- What you will do
Among the entries below, take the line with "r2SCAN+SOC run on" and the line with "LDA run on S3SeZr2", and output them and every line between them exactly, with nothing else.

- Supplied material
--- START ---
Computed values

HSE03 run on SSeV, ultrathin sheet finished: total magnetic moment per atom = 0.3 μB/atom
rev-vdW-DF2 run on SeTe3W2 in No. 156, -2.4% biaxial strain in the (0001) plane (remark: doubtful) finished: E(ε) − E(0) = 16.30 meV per atom
r2SCAN+SOC run on Pb2SnTiO6 in Fm-3m, -0.75% biaxial strain in the (001) plane finished: computed band gap Eg = 2.8 eV
LDA run on MgHgCd3S5 (magnesium mercury cadmium sulfide) in No. 160 finished: formation enthalpy = -0.7 eV atom⁻¹
PBE run on Cs2Fe3ZrF12 (cesium iron zirconium fluoride) in No. 166 (remark: doubtful) finished: total magnetic moment per atom = 0.7 μB/atom
HSE06@PBE run on Ge2SSe, ultrathin sheet, +1% biaxial strain in its plane finished: CBM depth below vacuum = 3.1 eV
TPSS run on InPS4 in No. 82 finished: formation enthalpy = -0.4 eV atom⁻¹
PBEsol run on AsGa2P in No. 115 (remark: without LO-TO splitting) finished: top zone-centre optical mode = 357 1/cm
PBE run on Al4As2NP in No. 8 finished: computed band gap Eg = 0.0 eV
optB88-vdW run on I3In6N in No. 225 finished: computed band gap Eg = 0.0 eV
PBEsol run on HfTi3Si4 (hafnium titanium silicide) in No. 6, -4.5% biaxial strain in the (001) plane, other dimensions held finished: mean density of states in a window of roughly ±0.2 eV centred on EF = 0.285 states/eV per atom
PBEsol run on Ba2RuPbO6 (barium ruthenium lead oxide) in No. 123 finished: a-axis length = 4.174 angstrom, cell length c = 8.410 angstrom, calculated density = 7.696 g cm⁻³, mean nearest-neighbor separation = 2.195 angstrom
PBEsol run on antifluorite Li2Te in Fm-3m finished: computed minimum direct energy gap = 3.115 eV
rigid-ion Morse (force field) run on CoZnCr4O8 (cobalt zinc chromium oxide) in No. 216 (remark: without LO-TO splitting) finished: top zone-centre optical mode = 836 1/cm
LDA run on S3SeZr2 in No. 156 finished: hole effective mass (harmonic mean over directions) = 0.290 m_e
PBE run on Ti2ZrTa2Si5 (titanium zirconium tantalum silicide) in No. 160 finished: formation enthalpy = -0.3 eV atom⁻¹
LDA run on CsRbSnF6 (cesium rubidium tin fluoride) in No. 164, P-3m1 order with 100% unlike pairs finished: bulk modulus K = 35 GPa
r2SCAN run on Mn (manganese) in No. 225 finished: average volume per atom = 11 Å3/atom; vs observed: Mn (I-43m): volume 12.20 Å³/atom (diffraction)
BLYP run on Pb3Ge5 (lead germanide) in No. 8 finished: mean density of states in a window of roughly ±0.2 eV centred on EF = 0.386 states/eV per atom
r2SCAN run on Hf3NbFe8 in P3m1, spins ferromagnetic finished: mean density of states in a window of roughly ±0.4 eV centred on EF = 0.611 states/eV per atom, degree of spin polarisation around EF = 9.36 %, maximum local spin moment = 2.538 μB
PBE run on Nb-Mo-Ru-Co compound NbMoRuCo in No. 47, +2.4% biaxial strain in the (001) plane, other dimensions held finished: mean density of states in a window of roughly ±0.2 eV centred on EF = 1.206 states/eV per atom, ⟨vF⟩ = 4.017 10⁵ m/s, ⟨σ∥⟩ (tension positive) = 10.93 GPa
LDA run on SnVGe2 (tin vanadium germanide) in No. 115 finished: total magnetic moment per atom = 0.2 μB/atom
LDA run on CoCl2 (cobalt chloride) in No. 164 finished: maximum local spin moment = 2.378 μB; vs observed: CoCl2 (rhombohedral, R-3m): ordered moment 3.1 μB (for Co, neutron diffraction)
PBEsol run on Ge3N8Si3 in No. 6, -1.5% biaxial strain in the (100) plane finished: me* = 0.39 m_e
Simulation summary

CrMgO4 in Cmcm, no. 63 was studied in NEVPT2, where its E(³T_2) of Ni²⁺ equals 1.07 eV, its Ni²⁺ ³T_1(F) absorption band energy equals 1.83 eV and its Ni²⁺ ³A_2 → ³T_1(P) transition energy equals 3.44 eV.
Within HSE06, Ga2O4Sr in Ama2, no. 40 is found to have an E_f of -2.30 eV atom⁻¹.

Calculated properties

Crystal & Space group & Method & Mean atomic volume [Å^3/atom] \\
\hline
CsMgAgTe2 & I-4m2 & LDA & 30.5 \\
--- END ---
- Output for this exercise
r2SCAN+SOC run on Pb2SnTiO6 in Fm-3m, -0.75% biaxial strain in the (001) plane finished: computed band gap Eg = 2.8 eV
LDA run on MgHgCd3S5 (magnesium mercury cadmium sulfide) in No. 160 finished: formation enthalpy = -0.7 eV atom⁻¹
PBE run on Cs2Fe3ZrF12 (cesium iron zirconium fluoride) in No. 166 (remark: doubtful) finished: total magnetic moment per atom = 0.7 μB/atom
HSE06@PBE run on Ge2SSe, ultrathin sheet, +1% biaxial strain in its plane finished: CBM depth below vacuum = 3.1 eV
TPSS run on InPS4 in No. 82 finished: formation enthalpy = -0.4 eV atom⁻¹
PBEsol run on AsGa2P in No. 115 (remark: without LO-TO splitting) finished: top zone-centre optical mode = 357 1/cm
PBE run on Al4As2NP in No. 8 finished: computed band gap Eg = 0.0 eV
optB88-vdW run on I3In6N in No. 225 finished: computed band gap Eg = 0.0 eV
PBEsol run on HfTi3Si4 (hafnium titanium silicide) in No. 6, -4.5% biaxial strain in the (001) plane, other dimensions held finished: mean density of states in a window of roughly ±0.2 eV centred on EF = 0.285 states/eV per atom
PBEsol run on Ba2RuPbO6 (barium ruthenium lead oxide) in No. 123 finished: a-axis length = 4.174 angstrom, cell length c = 8.410 angstrom, calculated density = 7.696 g cm⁻³, mean nearest-neighbor separation = 2.195 angstrom
PBEsol run on antifluorite Li2Te in Fm-3m finished: computed minimum direct energy gap = 3.115 eV
rigid-ion Morse (force field) run on CoZnCr4O8 (cobalt zinc chromium oxide) in No. 216 (remark: without LO-TO splitting) finished: top zone-centre optical mode = 836 1/cm
LDA run on S3SeZr2 in No. 156 finished: hole effective mass (harmonic mean over directions) = 0.290 m_e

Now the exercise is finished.